Aaron Stainthorpe of the legendary UK doom metal act My Dying Bride designed the artwork and he did an awesome job in capturing the dark atmosphere of the songs and lyrics. Arve Isdal (I, Audrey Horne, Enslaved), Herbrand Larsen(Enslaved) and Bjørnar Erevik Nilsen (Vulture Industries) handled the production duties and to my big surprise I was actually not 100% pleased with the end result. There’s an old school feel to the sound and this muddy or gritty sound did not do the haunting melodies full justice. I feel crystal clear sound and rich&modern production is needed when it comes to doom metal in order to fully emphasize all details.

However, the production is more than ok and did not put me off listening to this album. The actual music is what matters and musically, Days of Wrath, is rife with sorrowful melody hook lines and aggressive down tuned mid tempo slabs. As opposed to many Finnish doom metal bands which often resort to keyboards in their effort in creating sad atmospheres, Syrach go for a more aggressive approach with only focusing on utilizing guitars and bass in addition to drums and vocals. Syrach avoid employing death metal screams and grunts and Ripper’s vocals are fully audible, albeit a bit more extreme than normal clean singing, but his husky voice fits the songs like a glove. Silje Wergeland of Octavia Sperati contributes with beautiful clean female singing to the songs The Firm Grip of Death, Semper Ardens and The Twilight Enigma.

With an average track length of eight minutes and three seconds Syrach’s Days of Wrath will appeal to not only die hard doom metal fans, but also to fans of less extreme metal genres as Syrach’s music contain more accessible elements.

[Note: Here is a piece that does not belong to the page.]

{"material": "RhO₂ on 6H-SiC(0001)", "family": "contacts to silicon carbide", "design": {"semiconductor": "6H-SiC", "face": "(0001)", "contact": "RhO2"}, "name": "RhO₂ on 6H-SiC(0001)", "semiconductor": "6H-SiC", "semiconductor_face": "(0001)", "contact": "RhO2", "contact_structure": "relaxed from COD 1538934", "contact_space_group": "P4_2/mnm", "spin": "none, so any magnetic order is left out", "terminating_element": null, "segregated_element": null, "method": "Periodic cells of alternating semiconductor and contact, each with two interfaces and its own orientation of the contact, which takes the strain. The learned potential PET-MAD chose each cell's endings and arrangement. Our DFT code then relaxed all but the semiconductor's middle in r²SCAN (PAW, 480 eV). A barrier joins r²SCAN's Fermi level to the bulk's HSE06 band edges through the electrostatic potential in that middle, with spin–orbit coupling in the valence edge. It is the named face's, and the interface energy is the mean of that face's and the opposite one's. The interface energy is against the bulk semiconductor and the strained contact, whose strain energy is the learned potential's, at the chemical potentials given, which are in the middle of any range that is left free, and against the pure element for any added atoms. That with no reservoir has each cell at the potentials that favour it least, of those that the two crystals allow. A relaxation has settled once its forces are under 0.12 eV/Å and the next step promises under 0.03 eV, or once they are under 0.35 eV/Å and two steps have gained under 0.03 eV.", "check_against_measurements": {"summary": "This method failed its comparison with measurements on such contacts. Against 8 published barriers of cleanly laid or reacted contacts on bare 6H-SiC, it was 0.39 eV off (root mean square), and 0.18 eV too high on average. Seven more, on oxygen-covered 3C-SiC, were 0.71 eV too low. Over all 15, the difference between two contacts was 0.51 eV off, which is worse than the 0.41 eV of predicting none, and had the right sign in only 12 of 23 pairs that differ by 0.2 eV or more. Most compounds, and interface energies, are unchecked. The calculated gaps are 0.11 to 0.14 eV under the measured ones in Hara's thesis (Kyoto University). So these values are this method's, and aren't known to be a real contact's.", "properties": {}}, "notes": ["on this polar face the barrier is rough, as the potential's slope in the semiconductor's middle is followed in a straight line to the face", "every interface is clean and at 0 K; the search lets the outer 3 to 4 Å of each crystal mix, which for a reactive metal can take up most or all of the contact, as that may be only 11 Å thick", "the search is short and can miss the lowest arrangement, and the barriers have no image lowering or band bending", "the k-mesh is shifted to leave out the zone's centre, so states at a band's very edge aren't sampled; a negative barrier means that the Fermi level lies in the band, and its size is rough", "VASP supplied the band edges' small steps from the k-mesh to the true extrema, and the spin–orbit shift", "the search could add or remove outer atoms, so the element that meets the contact needn't be the one that usually ends this face"], "caution": "Some of these results are doubtful; see the notes after them.", "electron_barrier_eV": 1.66, "hole_barrier_eV": 1.25, "hse06_band_gap_eV": 2.91, "interface_energy_J_per_m2": -4.4, "interface_energy_with_no_reservoir_J_per_m2": -3.08, "values_are": "means over the cells", "cells_without_a_result": 0, "barrier_standard_error_eV": 0.44, "barrier_standard_error_is": "from these cells' scatter", "chemical_potentials_against_the_elements_eV": {"Si": -0.36, "C": -0.36, "Rh": -1.43, "O": -0.71}, "cells": [{"contact_face": "(111)", "contact_strains_percent": [6.1, -3.7], "area_angstrom2": 57.4, "formula": "C63O44Rh18Si72", "electron_barrier_eV": 1.22, "hole_barrier_eV": 1.69, "interface_energy_J_per_m2": -4.93, "rough_electron_barrier_at_the_opposite_face_eV": 2.2, "k_mesh": [6, 4, 1], "largest_force_eV_per_angstrom": 0.228, "relaxation_settled": true, "thickest_mixed_layer_angstrom": 2.4, "contact_atoms": 62, "contact_atoms_over_3.6_angstrom_from_the_semiconductors": 24, "structure_from_the_learned_potential": {"lattice_angstrom": [[0.0, 5.329, 0.0], [-10.768, -2.664, 0.0], [-4.405, 0.838, 36.891]], "species": ["O", "Rh", "Rh", "O", "O", "O", "O", "Si", "O", "Si", "O", "Si", "O", "O", "O", "O", "O", "O", "O", "Si", "Si", "Rh", "Si", "Si", "C", "C", "C", "C", "C", "C", "C", "Si", "Si", "Si", "Si", "Si", "Si", "Si", "C", "C", "C", "C", "C", "C", "C", "Si", "Si", "Si", "Si", "Si", "Si", "Si", "C", "C", "C", "C", "C", "C", "C", "Si", "Si", "Si", "Si", "Si", "Si", "Si", "C", "C", "C", "C", "C", "C", "C", "Si", "Si", "Si", "Si", "Si", "Si", "Si", "C", "C", "C", "C", "C", "C", "C", "Si", "Si", "Si", "Si", "Si", "Si", "Si", "C", "C", "C", "C", "C", "C", "C", "Si", "Si", "Si", "Si", "Si", "Si", "Si", "C", "C", "C", "C", "C", "C", "C", "Si", "Si", "Si", "Si", "Si", "Si", "Si", "C", "C", "C", "C", "C", "C", "C", "Si", "Si", "Si", "Si", "Si", "Si", "Si", "C", "C", "C", "C", "C", "C", "C", "Si", "Si", "Si", "Si", "Si", "Si", "Si", "O", "O", "O", "O", "O", "O", "O", "Si", "Rh", "Rh", "Si", "Rh", "O", "O", "O", "O", "O", "O", "Rh", "O", "Rh", "Rh", "Rh", "O", "O", "O", "O", "Rh", "Rh", "O", "O", "O", "O", "Rh", "Rh", "O", "O", "O", "O", "Rh", "Rh", "O", "O", "O", "O", "Rh", "Rh"], "cartesian_positions_angstrom": [[-0.999, 3.344, -15.972], [-5.129, 2.294, -15.707], [-10.286, -0.404, -15.857], [-6.68, 0.848, -15.468], [-3.952, 4.037, -15.445], [-9.727, 2.844, -15.301], [-2.194, 0.684, -15.284], [-3.307, -0.144, -14.532], [-4.546, 0.838, -13.992], [-6.143, 0.535, -13.996], [-10.058, 0.518, -13.947], [-10.012, 2.141, -13.89], [-6.655, -0.859, -13.297], [-0.378, 0.336, -13.076], [-2.686, -0.5, -12.911], [-4.558, 3.19, -12.796], [-2.185, 2.191, -12.795], [-8.821, 2.479, -12.774], [-6.637, 1.65, -12.789], [-6.078, 3.274, -12.311], [-1.657, 0.77, -12.234], [-9.692, -0.558, -12.124], [-3.102, 3.348, -12.149], [-8.202, 1.138, -12.003], [-6.195, 3.548, -10.485], [-10.683, 0.819, -10.424], [-1.56, 0.819, -10.407], [-3.066, 3.51, -10.365], [-4.624, 0.887, -10.342], [-9.267, -1.686, -10.311], [-7.695, 0.986, -10.268], [-4.629, -0.834, -9.822], [-1.48, 4.363, -9.82], [-7.728, -0.854, -9.787], [-6.094, 1.772, -9.76], [-3.136, 1.7, -9.753], [-0.015, 1.777, -9.733], [-9.277, 1.848, -9.719], [-1.523, 4.419, -7.907], [-4.622, -0.91, -7.898], [-7.678, -0.878, -7.881], [-6.154, 1.794, -7.859], [-3.066, 1.766, -7.859], [-9.243, 1.798, -7.839], [-0.026, 1.771, -7.838], [-3.079, -0.018, -7.268], [-9.234, 0.001, -7.25], [-6.144, 0.007, -7.251], [-4.612, 2.66, -7.242], [-7.688, 2.678, -7.237], [-1.546, 2.658, -7.23], [-0.014, 0.0, -7.224], [-9.23, -0.001, -5.348], [-6.15, 0.001, -5.349], [-7.693, 2.669, -5.34], [-3.076, -0.007, -5.359], [-4.614, 2.664, -5.343], [-0.009, -0.002, -5.334], [-1.543, 2.667, -5.336], [-0.001, 1.778, -4.723], [-7.69, -0.885, -4.725], [-9.231, 1.777, -4.724], [-4.614, -0.89, -4.727], [-6.153, 1.777, -4.726], [-1.544, 4.439, -4.719], [-3.079, 1.772, -4.727], [0.0, 1.776, -2.831], [-7.692, -0.888, -2.831], [-9.23, 1.776, -2.831], [-4.615, -0.888, -2.831], [-6.153, 1.776, -2.831], [-1.538, 4.441, -2.831], [-3.077, 1.776, -2.831], [-1.538, 0.888, -2.204], [-9.23, -1.776, -2.204], [0.0, 3.553, -2.204], [-6.153, 3.553, -2.204], [-7.692, 0.888, -2.204], [-3.077, 3.553, -2.204], [-4.615, 0.888, -2.204], [-1.538, 0.888, -0.317], [-9.23, -1.776, -0.317], [0.0, 3.553, -0.317], [-6.153, 3.553, -0.317], [-7.692, 0.888, -0.317], [-3.077, 3.553, -0.317], [-4.615, 0.888, -0.317], [-9.23, 0.0, 0.314], [-6.153, 0.0, 0.314], [-7.692, 2.664, 0.314], [-3.077, 0.0, 0.314], [-4.615, 2.664, 0.314], [0.0, 0.0, 0.314], [-1.538, 2.664, 0.314], [-9.23, 0.0, 2.206], [-6.153, 0.0, 2.206], [-7.692, 2.664, 2.206], [-3.077, 0.0, 2.206], [-4.615, 2.664, 2.206], [0.0, 0.0, 2.206], [-1.538, 2.664, 2.206], [-1.538, 0.888, 2.831], [-9.23, -1.776, 2.831], [0.0, 3.553, 2.831], [-6.153, 3.553, 2.831], [-7.692, 0.888, 2.831], [-3.077, 3.553, 2.831], [-4.615, 0.888, 2.831], [-1.538, 0.889, 4.726], [-9.228, -1.774, 4.727], [-0.002, 3.552, 4.726], [-6.152, 3.554, 4.726], [-7.693, 0.891, 4.725], [-3.077, 3.553, 4.727], [-4.614, 0.888, 4.724], [0.001, 1.774, 5.344], [-7.688, -0.884, 5.341], [-9.235, 1.778, 5.342], [-4.615, -0.887, 5.345], [-6.152, 1.775, 5.338], [-1.539, 4.442, 5.341], [-3.077, 1.776, 5.344], [-1.542, 4.445, 7.24], [-6.153, 1.772, 7.238], [-10.766, -0.891, 7.25], [-7.68, -0.881, 7.244], [-3.08, 1.778, 7.247], [-9.239, 1.78, 7.246], [-4.616, -0.886, 7.253], [-7.688, 2.665, 7.831], [-1.536, 2.672, 7.85], [-9.223, -0.0, 7.849], [-3.076, -0.0, 7.86], [-4.625, 2.664, 7.856], [-0.015, 5.326, 7.872], [-6.144, 0.007, 7.873], [-7.686, 2.665, 9.722], [-1.533, 2.672, 9.747], [-9.208, 0.002, 9.763], [-4.634, 2.661, 9.766], [-3.077, -0.002, 9.783], [-0.028, 5.32, 9.818], [-6.136, 0.011, 9.83], [-9.217, 1.791, 10.312], [-3.073, 1.784, 10.32], [-10.758, -0.869, 10.36], [-7.674, -0.912, 10.332], [-4.598, -0.903, 10.375], [-1.572, 4.418, 10.418], [-6.18, 1.8, 10.413], [-3.07, 1.949, 11.961], [-9.117, 1.88, 11.981], [-10.701, -0.793, 11.991], [-7.588, -1.059, 12.016], [-4.444, 4.282, 12.077], [-6.344, 1.879, 12.081], [-1.826, 4.311, 12.12], [-3.139, 3.398, 12.745], [-9.159, 0.075, 12.974], [-10.748, -2.551, 13.124], [-7.518, 2.701, 13.193], [-6.024, -0.064, 13.267], [-9.018, -1.804, 13.886], [-7.664, 1.124, 14.003], [-10.573, 1.052, 13.994], [-6.415, 3.525, 14.154], [-3.377, 2.962, 14.249], [-0.928, 1.22, 14.471], [-2.783, 0.739, 14.667], [-4.627, 0.008, 14.736], [-9.361, 1.546, 15.447], [-10.247, -0.804, 15.898], [-4.872, 3.496, 15.665], [-2.622, 0.662, 16.559], [-8.046, 2.121, 16.724], [-10.625, -2.789, 16.611], [-5.266, 1.667, 16.642], [-1.683, 4.348, 16.791], [-6.95, 0.561, 16.904], [-3.386, 3.373, 16.918], [-8.701, -0.63, 17.085], [-0.734, 2.586, 17.157], [-6.004, -1.127, 17.03], [-9.091, 3.024, 18.07], [-3.687, 1.656, 17.902], [-1.456, 4.391, 18.78], [-6.73, 0.47, 18.84], [-9.504, 1.246, 18.868], [-4.054, -0.066, 18.844], [-0.449, 2.782, 19.126], [-5.753, -1.21, 19.036], [-2.152, 1.779, 19.362], [-7.526, 3.105, 19.255], [-10.138, -1.474, 19.492], [-4.638, 2.537, 19.306], [-7.967, 1.368, 20.048], [-2.602, -0.178, 20.086]]}, "structure_relaxed_in_r2scan": {"lattice_angstrom": [[0.0, 5.329, 0.0], [-10.768, -2.664, 0.0], [-4.249, 0.843, 37.046]], "species": ["O", "Rh", "Rh", "O", "O", "O", "O", "Si", "O", "Si", "O", "Si", "O", "O", "O", "O", "O", "O", "O", "Si", "Si", "Rh", "Si", "Si", "C", "C", "C", "C", "C", "C", "C", "Si", "Si", "Si", "Si", "Si", "Si", "Si", "C", "C", "C", "C", "C", "C", "C", "Si", "Si", "Si", "Si", "Si", "Si", "Si", "C", "C", "C", "C", "C", "C", "C", "Si", "Si", "Si", "Si", "Si", "Si", "Si", "C", "C", "C", "C", "C", "C", "C", "Si", "Si", "Si", "Si", "Si", "Si", "Si", "C", "C", "C", "C", "C", "C", "C", "Si", "Si", "Si", "Si", "Si", "Si", "Si", "C", "C", "C", "C", "C", "C", "C", "Si", "Si", "Si", "Si", "Si", "Si", "Si", "C", "C", "C", "C", "C", "C", "C", "Si", "Si", "Si", "Si", "Si", "Si", "Si", "C", "C", "C", "C", "C", "C", "C", "Si", "Si", "Si", "Si", "Si", "Si", "Si", "C", "C", "C", "C", "C", "C", "C", "Si", "Si", "Si", "Si", "Si", "Si", "Si", "O", "O", "O", "O", "O", "O", "O", "Si", "Rh", "Rh", "Si", "Rh", "O", "O", "O", "O", "O", "O", "Rh", "O", "Rh", "Rh", "Rh", "O", "O", "O", "O", "Rh", "Rh", "O", "O", "O", "O", "Rh", "Rh", "O", "O", "O", "O", "Rh", "Rh", "O", "O", "O", "O", "Rh", "Rh"], "cartesian_positions_angstrom": [[-1.01, 3.335, -16.014], [-5.091, 2.309, -15.787], [-10.376, -0.47, -15.756], [-6.782, 0.967, -15.442], [-3.888, 4.026, -15.505], [-9.699, 2.823, -15.3], [-2.198, 0.682, -15.284], [-3.315, -0.158, -14.525], [-4.594, 0.79, -14.035], [-6.204, 0.578, -13.998], [-10.219, 0.526, -13.918], [-10.048, 2.138, -13.884], [-6.721, -0.822, -13.306], [-0.386, 0.399, -13.105], [-2.674, -0.507, -12.927], [-4.596, 3.251, -12.842], [-2.256, 2.174, -12.817], [-8.845, 2.415, -12.791], [-6.64, 1.696, -12.788], [-6.11, 3.322, -12.305], [-1.668, 0.787, -12.233], [-9.725, -0.534, -12.112], [-3.144, 3.348, -12.156], [-8.218, 1.111, -11.982], [-6.197, 3.562, -10.481], [-10.684, 0.815, -10.401], [-1.552, 0.828, -10.413], [-3.08, 3.514, -10.379], [-4.624, 0.897, -10.357], [-9.259, -1.693, -10.308], [-7.692, 0.97, -10.268], [-4.634, -0.828, -9.819], [-1.493, 4.367, -9.824], [-7.731, -0.858, -9.768], [-6.098, 1.782, -9.761], [-3.132, 1.709, -9.756], [-0.003, 1.771, -9.71], [-9.273, 1.844, -9.715], [-1.522, 4.422, -7.909], [-4.626, -0.91, -7.9], [-7.675, -0.877, -7.87], [-6.149, 1.796, -7.861], [-3.062, 1.769, -7.865], [-9.236, 1.799, -7.837], [-0.026, 1.764, -7.829], [-3.08, -0.016, -7.274], [-9.232, 0.0, -7.245], [-6.144, 0.009, -7.246], [-4.609, 2.661, -7.241], [-7.68, 2.679, -7.232], [-1.543, 2.659, -7.23], [-0.012, -0.004, -7.22], [-9.229, 0.0, -5.346], [-6.145, 0.003, -5.344], [-7.692, 2.669, -5.335], [-3.072, -0.01, -5.362], [-4.608, 2.661, -5.341], [-0.008, -0.004, -5.331], [-1.542, 2.667, -5.337], [-0.002, 1.778, -4.722], [-7.688, -0.884, -4.724], [-9.23, 1.777, -4.721], [-4.61, -0.892, -4.727], [-6.15, 1.778, -4.724], [-1.541, 4.436, -4.718], [-3.075, 1.77, -4.726], [0.0, 1.776, -2.831], [-7.692, -0.888, -2.831], [-9.23, 1.776, -2.831], [-4.615, -0.888, -2.831], [-6.153, 1.776, -2.831], [-1.538, 4.441, -2.831], [-3.077, 1.776, -2.831], [-1.538, 0.888, -2.204], [-9.23, -1.776,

Syrach’s compositions are rooted in melodic heavy metal and only the lyrical concept and their slower approach to the songwriting process plus harsher vocals tells that this is pure quality classic doom metal anno 2007. The catchy opening guitar riffs to Nine Fallen Men is worthy of being compared to classic Candlemass material and the 14 minute epic The Firm Grip of Death is a reason alone to buy this craft of art.